[Exercise aim]
From the entries that follow, reproduce exactly and only the lines from the line with "change -2.165 % |" to the line with "sphere 1.889 Å |", endpoints included.

[Data for this task]
=== Section Start ===

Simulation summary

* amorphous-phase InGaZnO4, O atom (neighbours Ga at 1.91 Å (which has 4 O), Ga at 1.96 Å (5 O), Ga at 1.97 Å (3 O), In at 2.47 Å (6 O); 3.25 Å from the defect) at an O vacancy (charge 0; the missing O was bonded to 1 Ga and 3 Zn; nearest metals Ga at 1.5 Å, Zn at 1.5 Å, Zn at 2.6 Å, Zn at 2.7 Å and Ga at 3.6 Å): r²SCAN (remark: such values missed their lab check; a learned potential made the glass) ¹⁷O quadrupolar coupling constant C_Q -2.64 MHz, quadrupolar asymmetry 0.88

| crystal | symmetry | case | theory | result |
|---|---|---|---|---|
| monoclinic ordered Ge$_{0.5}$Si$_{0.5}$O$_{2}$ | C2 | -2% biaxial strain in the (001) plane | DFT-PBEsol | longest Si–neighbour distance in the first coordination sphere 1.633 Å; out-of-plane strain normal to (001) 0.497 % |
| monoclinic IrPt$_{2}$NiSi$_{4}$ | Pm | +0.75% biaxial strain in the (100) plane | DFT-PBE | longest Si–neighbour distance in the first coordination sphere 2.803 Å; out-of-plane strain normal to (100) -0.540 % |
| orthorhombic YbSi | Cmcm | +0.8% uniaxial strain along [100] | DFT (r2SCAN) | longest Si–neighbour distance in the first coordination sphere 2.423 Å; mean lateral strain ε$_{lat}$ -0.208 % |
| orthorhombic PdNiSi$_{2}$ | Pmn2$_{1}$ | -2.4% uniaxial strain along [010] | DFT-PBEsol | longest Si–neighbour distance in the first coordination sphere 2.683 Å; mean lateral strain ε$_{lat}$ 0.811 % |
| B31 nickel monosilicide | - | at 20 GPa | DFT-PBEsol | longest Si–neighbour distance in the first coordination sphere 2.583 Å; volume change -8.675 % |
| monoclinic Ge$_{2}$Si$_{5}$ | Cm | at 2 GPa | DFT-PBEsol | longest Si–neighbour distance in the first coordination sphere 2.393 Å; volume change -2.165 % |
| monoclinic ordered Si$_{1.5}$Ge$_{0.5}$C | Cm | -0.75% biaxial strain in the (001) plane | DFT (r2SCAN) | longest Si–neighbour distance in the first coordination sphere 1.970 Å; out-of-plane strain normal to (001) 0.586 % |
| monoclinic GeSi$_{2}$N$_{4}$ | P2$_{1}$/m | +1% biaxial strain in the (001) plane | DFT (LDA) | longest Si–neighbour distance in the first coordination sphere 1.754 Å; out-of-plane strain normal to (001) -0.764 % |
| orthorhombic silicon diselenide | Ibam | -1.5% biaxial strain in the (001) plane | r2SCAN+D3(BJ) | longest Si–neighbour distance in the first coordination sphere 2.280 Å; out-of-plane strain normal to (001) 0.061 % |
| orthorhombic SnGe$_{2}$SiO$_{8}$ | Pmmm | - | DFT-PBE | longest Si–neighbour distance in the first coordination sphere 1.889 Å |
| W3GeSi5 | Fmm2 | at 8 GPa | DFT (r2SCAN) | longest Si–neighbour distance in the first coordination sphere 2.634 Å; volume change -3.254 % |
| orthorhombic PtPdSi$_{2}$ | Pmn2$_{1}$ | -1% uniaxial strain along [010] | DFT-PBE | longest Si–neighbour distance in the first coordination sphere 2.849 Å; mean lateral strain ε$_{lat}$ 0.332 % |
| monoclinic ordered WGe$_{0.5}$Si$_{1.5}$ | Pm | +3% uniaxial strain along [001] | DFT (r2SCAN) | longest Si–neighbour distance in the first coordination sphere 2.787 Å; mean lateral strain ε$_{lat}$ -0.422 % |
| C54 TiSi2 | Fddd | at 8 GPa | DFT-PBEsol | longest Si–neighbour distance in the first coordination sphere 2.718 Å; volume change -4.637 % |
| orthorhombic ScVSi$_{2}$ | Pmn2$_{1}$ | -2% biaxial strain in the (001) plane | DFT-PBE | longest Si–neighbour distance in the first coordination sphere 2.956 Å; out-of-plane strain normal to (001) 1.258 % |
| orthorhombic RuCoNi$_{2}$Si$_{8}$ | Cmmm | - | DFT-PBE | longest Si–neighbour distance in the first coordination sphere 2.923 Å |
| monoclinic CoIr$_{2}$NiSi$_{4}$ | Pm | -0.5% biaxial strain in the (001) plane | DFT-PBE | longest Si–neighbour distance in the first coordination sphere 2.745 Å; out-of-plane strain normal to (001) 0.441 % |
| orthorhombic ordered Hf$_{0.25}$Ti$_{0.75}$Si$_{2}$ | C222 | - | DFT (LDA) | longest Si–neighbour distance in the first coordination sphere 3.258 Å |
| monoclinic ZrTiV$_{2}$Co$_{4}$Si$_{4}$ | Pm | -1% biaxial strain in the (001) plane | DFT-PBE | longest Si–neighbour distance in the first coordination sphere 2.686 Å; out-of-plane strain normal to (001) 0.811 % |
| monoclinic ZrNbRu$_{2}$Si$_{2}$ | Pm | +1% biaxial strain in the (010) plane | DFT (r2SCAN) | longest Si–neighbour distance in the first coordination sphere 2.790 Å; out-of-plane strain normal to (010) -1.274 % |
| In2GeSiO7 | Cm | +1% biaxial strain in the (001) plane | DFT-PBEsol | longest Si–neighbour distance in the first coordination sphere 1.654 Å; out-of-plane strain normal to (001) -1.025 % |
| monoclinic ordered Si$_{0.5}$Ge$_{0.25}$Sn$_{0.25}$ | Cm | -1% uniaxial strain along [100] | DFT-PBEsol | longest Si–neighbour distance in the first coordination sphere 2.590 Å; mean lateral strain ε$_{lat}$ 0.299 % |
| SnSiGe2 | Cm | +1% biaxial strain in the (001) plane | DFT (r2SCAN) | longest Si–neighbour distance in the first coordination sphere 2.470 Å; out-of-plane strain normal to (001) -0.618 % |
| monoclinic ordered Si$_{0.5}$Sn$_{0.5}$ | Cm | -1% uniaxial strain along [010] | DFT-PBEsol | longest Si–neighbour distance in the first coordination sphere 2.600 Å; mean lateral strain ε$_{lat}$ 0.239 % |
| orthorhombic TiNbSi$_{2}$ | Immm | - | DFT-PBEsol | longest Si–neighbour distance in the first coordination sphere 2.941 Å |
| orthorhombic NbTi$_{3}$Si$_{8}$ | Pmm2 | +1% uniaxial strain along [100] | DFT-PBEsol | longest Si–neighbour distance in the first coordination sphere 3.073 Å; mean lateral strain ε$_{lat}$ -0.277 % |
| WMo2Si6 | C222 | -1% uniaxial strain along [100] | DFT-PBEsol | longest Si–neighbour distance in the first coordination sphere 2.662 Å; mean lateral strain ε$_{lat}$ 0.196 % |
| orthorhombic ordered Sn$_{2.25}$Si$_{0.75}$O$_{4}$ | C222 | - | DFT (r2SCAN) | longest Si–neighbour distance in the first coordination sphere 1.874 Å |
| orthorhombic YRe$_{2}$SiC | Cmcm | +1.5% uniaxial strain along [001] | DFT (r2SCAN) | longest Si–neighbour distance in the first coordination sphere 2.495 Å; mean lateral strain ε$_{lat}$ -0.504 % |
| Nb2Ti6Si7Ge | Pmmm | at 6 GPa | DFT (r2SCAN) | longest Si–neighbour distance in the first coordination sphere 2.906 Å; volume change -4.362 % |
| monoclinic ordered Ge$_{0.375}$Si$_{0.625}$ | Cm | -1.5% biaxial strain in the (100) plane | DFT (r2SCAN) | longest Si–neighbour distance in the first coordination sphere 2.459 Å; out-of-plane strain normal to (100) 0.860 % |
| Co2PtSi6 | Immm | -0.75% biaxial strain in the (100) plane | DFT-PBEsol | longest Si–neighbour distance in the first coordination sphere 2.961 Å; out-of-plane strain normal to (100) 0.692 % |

=== Section End ===
=== Section Start ===

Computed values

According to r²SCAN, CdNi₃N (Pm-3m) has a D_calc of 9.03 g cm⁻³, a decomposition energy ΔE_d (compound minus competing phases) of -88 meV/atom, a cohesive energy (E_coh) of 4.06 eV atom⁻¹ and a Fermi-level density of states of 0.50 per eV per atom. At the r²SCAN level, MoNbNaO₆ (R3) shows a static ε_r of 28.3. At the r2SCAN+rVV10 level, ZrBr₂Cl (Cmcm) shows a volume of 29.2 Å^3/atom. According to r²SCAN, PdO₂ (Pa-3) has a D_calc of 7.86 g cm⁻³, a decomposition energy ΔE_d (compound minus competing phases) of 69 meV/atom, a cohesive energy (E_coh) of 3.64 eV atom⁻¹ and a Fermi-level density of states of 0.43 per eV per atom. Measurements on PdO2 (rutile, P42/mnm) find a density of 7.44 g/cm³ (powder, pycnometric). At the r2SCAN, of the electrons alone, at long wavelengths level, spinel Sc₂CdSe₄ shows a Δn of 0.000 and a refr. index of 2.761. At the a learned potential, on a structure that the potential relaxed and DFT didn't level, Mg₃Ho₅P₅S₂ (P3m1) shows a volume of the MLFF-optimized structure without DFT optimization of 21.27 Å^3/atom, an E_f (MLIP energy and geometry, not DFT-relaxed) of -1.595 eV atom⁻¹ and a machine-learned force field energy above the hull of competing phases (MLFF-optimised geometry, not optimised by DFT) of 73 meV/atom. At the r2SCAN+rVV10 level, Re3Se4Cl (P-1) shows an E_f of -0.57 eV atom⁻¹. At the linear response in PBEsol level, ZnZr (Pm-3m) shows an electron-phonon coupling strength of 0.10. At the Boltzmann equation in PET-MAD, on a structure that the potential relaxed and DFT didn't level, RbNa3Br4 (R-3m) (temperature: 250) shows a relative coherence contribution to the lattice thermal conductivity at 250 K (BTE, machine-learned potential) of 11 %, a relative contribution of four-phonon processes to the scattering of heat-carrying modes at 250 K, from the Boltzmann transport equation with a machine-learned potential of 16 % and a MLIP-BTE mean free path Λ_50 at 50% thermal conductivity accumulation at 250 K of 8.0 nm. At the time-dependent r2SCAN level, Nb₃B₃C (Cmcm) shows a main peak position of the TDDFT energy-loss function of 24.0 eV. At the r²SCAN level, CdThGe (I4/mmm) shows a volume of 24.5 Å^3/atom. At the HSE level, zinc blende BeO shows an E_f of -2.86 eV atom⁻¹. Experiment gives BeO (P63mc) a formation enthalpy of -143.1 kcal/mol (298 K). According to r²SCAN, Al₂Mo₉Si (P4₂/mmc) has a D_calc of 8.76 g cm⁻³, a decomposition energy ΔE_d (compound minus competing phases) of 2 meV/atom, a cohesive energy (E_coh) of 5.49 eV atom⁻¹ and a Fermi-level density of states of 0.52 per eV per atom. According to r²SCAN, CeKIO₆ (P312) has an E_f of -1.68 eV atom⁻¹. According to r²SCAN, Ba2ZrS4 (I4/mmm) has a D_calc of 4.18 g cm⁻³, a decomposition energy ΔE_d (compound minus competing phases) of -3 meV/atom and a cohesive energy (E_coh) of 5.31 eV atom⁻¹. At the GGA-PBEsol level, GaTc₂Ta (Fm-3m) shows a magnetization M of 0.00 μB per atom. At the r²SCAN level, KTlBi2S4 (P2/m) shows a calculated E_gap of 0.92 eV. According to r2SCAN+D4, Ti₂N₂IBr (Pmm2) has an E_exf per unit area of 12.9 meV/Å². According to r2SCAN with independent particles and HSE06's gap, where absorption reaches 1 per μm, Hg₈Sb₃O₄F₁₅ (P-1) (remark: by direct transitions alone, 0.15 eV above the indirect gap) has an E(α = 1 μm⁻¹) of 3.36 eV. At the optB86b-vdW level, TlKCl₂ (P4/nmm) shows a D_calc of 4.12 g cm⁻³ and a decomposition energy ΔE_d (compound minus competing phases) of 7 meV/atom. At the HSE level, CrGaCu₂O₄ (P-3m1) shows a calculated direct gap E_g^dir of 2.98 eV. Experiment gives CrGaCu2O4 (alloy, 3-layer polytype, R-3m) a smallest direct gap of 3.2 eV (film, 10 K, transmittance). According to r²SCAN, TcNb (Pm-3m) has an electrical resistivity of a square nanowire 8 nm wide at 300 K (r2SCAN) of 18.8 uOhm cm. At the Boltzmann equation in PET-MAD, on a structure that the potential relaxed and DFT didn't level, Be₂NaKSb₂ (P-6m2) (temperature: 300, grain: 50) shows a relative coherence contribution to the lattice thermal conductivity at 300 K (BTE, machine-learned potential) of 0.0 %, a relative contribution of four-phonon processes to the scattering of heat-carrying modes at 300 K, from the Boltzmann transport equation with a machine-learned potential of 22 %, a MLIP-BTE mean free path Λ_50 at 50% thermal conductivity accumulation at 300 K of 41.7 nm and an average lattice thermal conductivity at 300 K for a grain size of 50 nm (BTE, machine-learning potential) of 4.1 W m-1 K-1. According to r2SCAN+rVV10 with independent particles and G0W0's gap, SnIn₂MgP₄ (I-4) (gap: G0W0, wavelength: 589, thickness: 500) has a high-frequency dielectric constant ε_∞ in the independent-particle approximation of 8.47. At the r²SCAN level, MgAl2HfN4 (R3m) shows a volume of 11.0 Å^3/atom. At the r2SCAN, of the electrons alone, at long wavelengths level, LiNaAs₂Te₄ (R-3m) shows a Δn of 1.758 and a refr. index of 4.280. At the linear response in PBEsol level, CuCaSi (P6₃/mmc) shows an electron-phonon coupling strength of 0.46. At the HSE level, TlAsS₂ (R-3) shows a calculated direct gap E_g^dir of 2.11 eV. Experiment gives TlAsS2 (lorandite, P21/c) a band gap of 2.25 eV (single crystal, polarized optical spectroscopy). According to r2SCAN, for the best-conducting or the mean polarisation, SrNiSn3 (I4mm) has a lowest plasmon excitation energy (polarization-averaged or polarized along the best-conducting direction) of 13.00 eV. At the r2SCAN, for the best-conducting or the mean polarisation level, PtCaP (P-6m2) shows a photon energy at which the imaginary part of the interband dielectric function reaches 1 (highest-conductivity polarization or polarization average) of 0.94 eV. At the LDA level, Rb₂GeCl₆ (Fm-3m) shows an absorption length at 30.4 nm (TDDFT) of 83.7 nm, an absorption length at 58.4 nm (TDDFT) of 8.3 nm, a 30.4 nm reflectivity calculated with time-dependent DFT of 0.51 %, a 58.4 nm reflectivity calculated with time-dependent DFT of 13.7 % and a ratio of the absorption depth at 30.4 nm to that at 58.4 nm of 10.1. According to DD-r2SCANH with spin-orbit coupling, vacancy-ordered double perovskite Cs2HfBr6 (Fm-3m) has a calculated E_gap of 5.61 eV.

=== Section End ===
=== Section Start ===

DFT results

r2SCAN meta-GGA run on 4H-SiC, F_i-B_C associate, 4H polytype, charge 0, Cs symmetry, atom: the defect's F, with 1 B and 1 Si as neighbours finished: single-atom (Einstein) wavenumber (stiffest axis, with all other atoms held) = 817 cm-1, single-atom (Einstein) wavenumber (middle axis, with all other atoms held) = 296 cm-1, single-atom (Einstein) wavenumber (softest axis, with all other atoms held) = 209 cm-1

=== Section End ===

[Problem solution]
| monoclinic Ge$_{2}$Si$_{5}$ | Cm | at 2 GPa | DFT-PBEsol | longest Si–neighbour distance in the first coordination sphere 2.393 Å; volume change -2.165 % |
| monoclinic ordered Si$_{1.5}$Ge$_{0.5}$C | Cm | -0.75% biaxial strain in the (001) plane | DFT (r2SCAN) | longest Si–neighbour distance in the first coordination sphere 1.970 Å; out-of-plane strain normal to (001) 0.586 % |
| monoclinic GeSi$_{2}$N$_{4}$ | P2$_{1}$/m | +1% biaxial strain in the (001) plane | DFT (LDA) | longest Si–neighbour distance in the first coordination sphere 1.754 Å; out-of-plane strain normal to (001) -0.764 % |
| orthorhombic silicon diselenide | Ibam | -1.5% biaxial strain in the (001) plane | r2SCAN+D3(BJ) | longest Si–neighbour distance in the first coordination sphere 2.280 Å; out-of-plane strain normal to (001) 0.061 % |
| orthorhombic SnGe$_{2}$SiO$_{8}$ | Pmmm | - | DFT-PBE | longest Si–neighbour distance in the first coordination sphere 1.889 Å |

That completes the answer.